One very good thing from Hervé Kempf is his acceptance of Islam; for him Islam shows there are alternative ways of thinking about the world, not just bare capitalist consumerism. If more people in France on the left —and by the way also the Green Party—gave up their intransigent secularism and strident identity politics, they could make a start in uniting the masses.  If they were serious about the environment, they would put aside their fundamentalist preoccupations and concentrate on common social and environmental concerns.

 

Ecology in the banlieues

Teachers in poor areas report that they can’t interest their pupils in ecology. Ecology is seen as white and bourgeois. It doesn’t take a large place on the curriculum for Civic Education, which is occupied predominantly by secularism education (=don’t be a Muslim).

An interview with Fatima Ouassak on the Reporterre site is interesting in this respect.

A Moroccan born woman, a Science Po graduate, she campaigned to have a vegetarian option at her daughter’s school in Bagnolet in the Paris banlieue, and was opposed by the white vegetarians, who suspected her of having religious motives and not being a proper vegetarian.  She fell out with them, and with the town hall, even with the Communist Party.  In the end the town hall organised a poll suggesting a vegetarian option and is now offering it; they tried saying that it was at the initiative of Greenpeace!

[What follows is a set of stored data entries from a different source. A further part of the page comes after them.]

First-principles data

Crystal & Space group & Case & lab value & Theory & Remark & Result \\
\hline
As$_2$Sb$_2$S$_3$Te$_3$ & Cm & - & - & PBE+D3(BJ) & - & density 5.730 g/cm³; mean distance to the nearest neighbour 2.683 Å; lattice constant a 19.07 Å; lattice constant b 3.944 Å; lattice constant c 6.794 Å; β of the conventional cell 98.28 ° \\
CSiO$_4$ & I-4 & - & - & DFT-PBEsol & - & calculated smallest direct gap 7.106 eV \\
ZnO & F-43m & - & band gap 3.27 eV (zinc blende) & GW (G₀W₀@PBE) & - & calculated band gap 1.67 eV \\
chromium nickel arsenide CrNiAs & P-62m & -3.6% equibiaxial strain in (0001) & unstrained CrNiAs (P-62m): ordered moment 1.25 μB (powder, for Cr, neutron diffraction) & DFT-PBE & - & spin polarisation near the Fermi level 47.08 %; largest spin moment on one atom 2.610 μB; mean in-plane stress, positive in tension -7.908 GPa \\
lithium bismuth zirconium oxide LiBiZr$_2$O$_6$ & P4/mmm & - & - & DFT-PBE & doubtful & hole mass (harmonic mean over directions) 1.676 m_e \\
HfP & P63/mmc & - & - & rev-vdW-DF2 & - & density of states within about 0.2 eV of the Fermi level 0.521 states/eV per atom; mean Fermi velocity 4.444 10⁵ m/s \\
CdI2-type FeBr$_2$ & - & +1% [11-20] uniaxial strain & unstrained FeBr2 (P-3m1): ordered moment 4.2 μB (for Fe, 4.2 K) & r²SCAN+rVV10 & - & density of states within about 0.2 eV of the Fermi level 0.827 states/eV per atom; mean Fermi velocity 1.554 10⁵ m/s; spin polarisation near the Fermi level -100 %; largest spin moment on one atom 3.579 μB \\
Li2AgAl & F-43m & on the lattice of Li2AgSn & - & PET-OMat-S (machine-learned potential) & without LO-TO splitting & highest zone-center phonon 323 cm⁻¹ \\
lanthanum yttrium oxide LaYO$_3$ & P3m1 & -1.2% [1-100] uniaxial strain & - & DFT-PBE & without LO-TO splitting & highest zone-center phonon 479 cm⁻¹ \\
Ga$_4$Al$_2$N$_5$P & P3m1 & - & - & DFT-PBE & - & density of states within about 0.4 eV of the Fermi level 0.052 states/eV per atom \\
Fe-Ni compound Fe$_4$Ni & Fmmm & ε$_{biax}$ = +2% in the (001) plane, all other strains zero & - & WC & - & density of states within about 0.2 eV of the Fermi level 0.998 states/eV per atom; spin polarisation near the Fermi level -15.93 %; largest spin moment on one atom 2.555 μB \\
Ti-Co-Hg compound TiCo$_2$Hg & Fm-3m & at the lattice parameters of TiCo$_2$Sn & - & DFT-PBE & - & lowest optical phonon at the zone centre (negative if imaginary) 179.5 cm⁻¹ \\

Computed values

HfBa₂RaO₅ (Immm) by r²SCAN => mean atomic volume 18 Å^3/atom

First-principles data

crystal	case	theory	remark	Cl 2p3/2 CLS vs. Cl-bonded Cl in gas-phase Cl2 [eV]
bare Si(100), with buckled dimers (p(2×2))	Cl atom (bonded to Si of the surface; one of 2 alike) of reacted Cl2 (split into 2 × Cl (on Si)), coverage 0.85 per nm²	PBEsol ΔSCF on r2SCAN+rVV10 geometries	not checked against measurements; other products may be lower	-3.99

First-principles data

- C1 Si3 in R$\bar{3}$m, No. 166: LDA elastic constant C$_{33}$ 218.1 GPa, elastic constant C$_{44}$ 9.21 GPa, isotropic Poisson ratio (VRH) 0.375, estimated Vickers hardness (empirical correlation) 5.374 GPa
- Mo1 N2 Ti1 in P$\bar{3}$m1, No. 164: LDA elastic constant C$_{33}$ 842.8 GPa, elastic constant C$_{44}$ 289.5 GPa, isotropic Poisson ratio (VRH) 0.227, v$_L$ (polycrystal) 9.497 km/s, polycrystalline transverse sound velocity 5.642 km/s, θ$_D$ from elastic constants 878.8 K
- BN (boron nitride) in P$\bar{6}$m2, No. 187: r2SCAN+rVV10 elastic constant C$_{33}$ 38.07 GPa, elastic constant C$_{44}$ 6.56 GPa, isotropic Poisson ratio (VRH) 0.218; vs expt.: BN (cubic, F-43m): Poisson's ratio = 0.121 (298 K, isotropic aggregate average from single-crystal elastic constants)
- Bi2 Pb1 S2 Te2 in R$\bar{3}$m, No. 166: rVV10 elastic constant C$_{33}$ 45.35 GPa, elastic constant C$_{44}$ 22.61 GPa, isotropic Poisson ratio (VRH) 0.264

## a Si vacancy near the interface of SiO2 on the polar faces of 4H-SiC (model 4), 3.8 Å into the 4H-SiC from interface 2, the C face, (000-1), of 4H-SiC against SiO2, at a site bonded to 4 C
HSE06 results
remark: one site in one model; the defect moves or rebonds away from this site; this method missed its lab check
C-13 Fermi contact hyperfine constant A_iso of the most spin-polarized atom, charge state 0: 62.5 MHz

* Zn$_2$Pt$_5$Pd$_2$ (space group C2/m, No. 12): r2SCAN meta-GGA intensity reflection coefficient at 450 nm 63 %, intensity reflection coefficient at 550 nm 68 %, intensity reflection coefficient at 633 nm 71 %, intensity reflection coefficient at 650 nm 71 %
* Ir$_3$Hf$_2$Sc (space group P4/mmm, No. 123): r2SCAN meta-GGA N_3d(E$_F$) of Sc in states/(eV·Sc atom) 0.29, N_5d(E$_F$) of Hf in states/(eV·Hf atom) 0.68, N_5d(E$_F$) of Ir in states/(eV·Ir atom) 0.35
* MgAg2Zn2 (space group P4/mbm): r2SCAN meta-GGA bare conduction-electron plasma energy E$_p$ 6.24 eV, lowest of the three principal unscreened plasma energies 5.92 eV, lowest plasmon frequency 10.77 eV, −ε$_1$/ε$_2$ at 633 nm 0.72, solar-weighted absorptance of an optically thick sample 25 %, visible light transmission (VLT) through a 10 nm film 13 %
* AcCe$_5$N$_6$ (space group C2/m, No. 12): r2SCAN meta-GGA DOS at E$_F$ 0.90 per eV per atom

DFT results

BaPbSn2S4 (C2/m, monoclinic), +0.5% equibiaxial strain in (010) | LDA | computed Eg^dir: 0.893 eV
β-lithium phosphate, +1.5% equibiaxial strain in (100) | HSE06@PBE | computed Eg: 7.57 eV; vs measured: unstrained Li3PO4 (Pnma): optical gap = 8.16 eV (single crystal, 293 K, optical absorption edge at K = 100 cm-1)
ordered AlAs0.75Sb0.25 (R3m, rhombohedral) | GFN1-xTB (tight binding) (remark: without LO-TO splitting) | highest Γ-point phonon frequency: 404 cm-1
InGaAlP3 (P3m1, trigonal) | GW (G0W0@PBE) | computed Eg: 1.85 eV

The inhabitants of the ‘quartiers’ are more likely to suffer from a worse environment, and less likely to complain. They live with less green space and nearer motorway interchanges, with not much ‘biodiversity’.  As Fatima Ouassak says, their worry when they think of wildlife is more likely to be how to get rid of rats and cockroaches. They don’t have the power to complain.  Even when the Bagnolet town hall is planning to move a school from a classic town centre building opposite a park to a new site near a busy road, parents are hesitant to oppose the plan.  It is in part because they or a friend or relation is employed by the council, or on a waiting list for housing and they fear making things worse. Fatima Ouassak suggests that thinking about human needs would be a start to getting people involved, and could command the respect of the local authorities and of the white ecologists.

 

Thinking about the environment is worth it if the issue is put in its social and political context.  Ecology should be political ecology and its actions start from specifics.  Take the present struggle to stop EuropaCity, yet another commercial and leisure centre, on ecological grounds.   The site is used for agriculture at present.  Take a wild guess: is this happening in the rich West or the poor East of Paris?  Who will see more land concreted over and gain more car traffic and more air pollution?  The site is near Gonesse in the Eastern banlieue.  The task  for ecologists should be to fight for the refurbishment of existing commercial and leisure centres, and the creation of jobs other than retail, to counter the arguments of the Mayors of the municipalities concerned, and of some of their inhabitants, that the project will ‘create jobs.’  If you want biodiversity and green land you need the support of the population, and they need jobs before clean air.  Arguments for clean air and green spaces, and less use of natural resources, should be part of general arguments for a sustainable life for all.  All this needs to be explained to the militant young.